For what it’s worth, a few suggestions: Break up the show with punchy promotions for other programmes and RNZ initiatives, use audio stings to introduce segments like business and sport and ensure the presenters of those segments fully script their information in such a way as to not need ad-libs.

Then there is the matter of the anchor presenters. I know Corin Dann because we were colleagues on TVNZ Breakfast fifteen years ago. He’s OK at what he does but he will never be a Hosking beater the way that Geoff Robinson and Sean Plunket were in the Morning Report heyday. I don’t know Ingrid Hipkiss but she was a perfectly competent presenter and reporter in her Newshub days. Together they strike me as being a not especially dynamic pairing compared to some of their predecessors of the last half century.

If I’m paying for RNZ, and I don’t especially want to, I expect the flagship radio station to be just that. I don’t care about its news agency role or its website or its long form written reporting. I want an entertaining and listenable radio station with a variety of political viewpoints with some, just some, presenters who lean politically centre-right.

Earlier this year I was called by a parliamentary staff member of a government political party at his wits end with the treatment his party was receiving at the hands of RNZ. He was asking for suggestions about how to change things. Off the top of my head I suggested they make some significant changes around the board table and the installation of a many-viewpoints editorial board to provide a more balanced approach to the world.

I still think those are worthwhile suggestions. In the meantime the current RNZ Board and management have some big calls to make.
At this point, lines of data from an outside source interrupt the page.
DFT results

## Si: silicon with 2 Si removed, in charge state +1, structure 0b5662
r2SCAN results
net change in energy since the start: -1.66 eV

## CsLaTe2 (space group R-3m)
r2SCAN+rVV10 results
density: 5.10 g/cc
formation energy with respect to competing phases: -110 meV atom⁻¹
cohesive energy (E_coh): 4.26 eV per atom

## CsYCu2P2 (space group P-3m1), face: (0 0 1)
a learned potential, on slabs that it relaxed and DFT didn't results
weighted surface energy ⟨γ⟩ from the Wulff construction (slabs optimised with an ML potential, not with DFT): 0.71 J/m²
area fraction of the dominant facet family in the Wulff shape (MLIP-relaxed slabs, no DFT relaxation): 36 %
Wulff shape flatness (MLIP-relaxed slabs, no DFT relaxation): 1.66
Wulff shape elongation (MLIP-relaxed slabs, no DFT relaxation): 1
Wulff shape sphericity (MLIP-relaxed slabs, no DFT relaxation): 0.89
relative area of the {001} form in the equilibrium morphology (slabs optimised with a machine-learning force field, not by DFT): 36 %

## LiCuBr2 (space group I41/amd)
r2SCAN+rVV10 results
density: 4.92 g/cc
formation energy with respect to competing phases: 101 meV atom⁻¹
cohesive energy (E_coh): 3.12 eV per atom

## alpha-AgGaO2 (space group R-3m)
r2SCAN results
density: 7.27 g/cc
formation energy with respect to competing phases: -63 meV atom⁻¹
cohesive energy (E_coh): 4.27 eV per atom

## BaSrO2 (space group R-3m)
r2SCAN results
net magnetic moment μ: 0.00 Bohr magnetons per atom

## Al2O3: α-Al2O3 with 1 Hf, 2 O and 1 H added, and 1 Al removed, in charge state +2, structure a34bf8
Our DFT code (PBEsol) results
net change in energy since the start: 1.24 eV

## Tm2MgNi4In (space group Pmm2)
PBEsol results
density: 8.80 g/cc
D(E_F): 0.65 per eV per atom

## crystal of GaP with zinc doping of 10^17.45 per cm³, thermally annealed at 550 °C following 550 °C growth at anion share 0.45 under hydrogen at 10^−1 bar
VASP (PBEsol) results
remark: an upper limit
log₁₀(compensating charge density/cm⁻³): 12

## Ba8Pt3P3 (space group R3)
r2SCAN results
volume per atom: 32.8 A^3/atom

## GaSb:Zn ([Zn] = 10^20.25 cm⁻³, growth temperature 700 °C, anion share 1)
VASP (PBEsol with hybrid band edges) results
log10 hole carrier concentration (cm-3): 20.25
acceptor level E_A: 0.0107 eV
dopant supersaturation: -0.171 eV

## TlY2F7 (space group Pmmn)
r2SCAN results
volume per atom: 17.0 A^3/atom

## Pd3P2S8 (space group P-3m1)
HSE06 results
computed E_g: 2.60 eV
expt.: optical gap = 2.0 eV (roughly, at 300 K, from a Tauc plot of transmittance, on an exfoliated single crystal)

## WSe2, doped with 10^20.6 cm⁻³ Nb, grown at 1100 °C with anion share 0.5
VASP (PBEsol with hybrid band edges) results
remark: in holes, at the solubility limit
base-10 logarithm of the doping limit per cm³: 20.86

## CuAlTe2 (space group P-4m2)
HSE06+D3 results
computed minimum vertical gap between the valence and conduction bands: 1.80 eV
density: 5.47 g/cc
formation energy with respect to competing phases: 10 meV atom⁻¹
expt.: CuAlTe2 (I-42d): band gap = 2.06 eV; CuAlTe2 (chalcopyrite, I-42d): density = 5.47 g/cm³ (298 K)

## HeY3Zr5C7 (space group Pmmm)
r2SCAN results
density: 5.86 g/cc
cohesive energy (E_coh): 6.48 eV per atom
D(E_F): 0.236 per eV per atom

## CsNaO (space group P4/nmm)
r2SCAN results
density: 4.45 g/cc
formation energy with respect to competing phases: 12 meV atom⁻¹
cohesive energy (E_coh): 2.76 eV per atom

## Ag Σ5(310) STGB with B–C co-segregation
PBE results
GB energy: -1.19 J/m²
W_sep: 1.22 J/m²
segregation energy of the most weakly bound segregant: -2.18 eV
GB expansion: 0.690 Å

## Zn3(BO3)2 (space group Pnnm)
r2SCAN results
volume per atom: 9.5 A^3/atom
expt.: Zn3(BO3)2 (Cc): volume = 11.16 Å³/atom (diffraction)

## LiSiBO4 (space group R3)
r2SCAN results
density: 2.82 g/cc
formation energy with respect to competing phases: 28 meV atom⁻¹
cohesive energy (E_coh): 6.14 eV per atom

## SrPdAs (space group P63/mmc)
r2SCAN results
density: 6.28 g/cc
formation energy with respect to competing phases: 9 meV atom⁻¹
cohesive energy (E_coh): 3.99 eV per atom
D(E_F): 0.62 per eV per atom

## RbHS (space group P21/m)
HSE06 results
computed minimum vertical gap between the valence and conduction bands: 4.32 eV

## Cu3Au-type Pt3Sn, (110) surface
r2SCAN+rVV10 results
surface formation energy: 2.06 J/m²

## SmCdSn (space group Pnma)
PBEsol results
remark: 4f moments left out
net magnetic moment μ: 0.00 Bohr magnetons per atom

Peter Williams was a writer and broadcaster for half a century. Now watching from the sidelines. Peter blogs regularly on Peter’s Substack - where this article was sourced.

3 comments:

Anonymous said...

I couldn't agree more, Pete, but perhaps you should clarify which Newstalk ZB newsreader you are referring to. The lass who reads the morning news in christchurch (which I regularly hear) tends to make repeated errors but when in Auckland I find the female newsreader to be very competent.

Anonymous said...

I enjoy listening to Jim Mora on Sunday but that is about it. I would imagine their most likely audience is fairly conservative so wouldn't do any harm to have conservative voices. Michael Laws is excellent at the Platform. I enjoy listening to Bob McCoskrie and Simon O' Connor on the Family First podcast. Put a show on RNZ with people like that.

Anonymous said...

To Anon - of 8.08AM 16 August - are you aware that "Family First" have been 'de-platformed' as they are considered to be "to religious" in their format, content and thoughts.
They are not accepted as a Charity, in NZ, because of that.
I agree, both people named do 'speak well', are informed and to the point and can be found on YouTube with up to date commentary.
Also both appear regularly on The Platform, more with Michael Laws, who has the appreciative attitude of "letting them speak".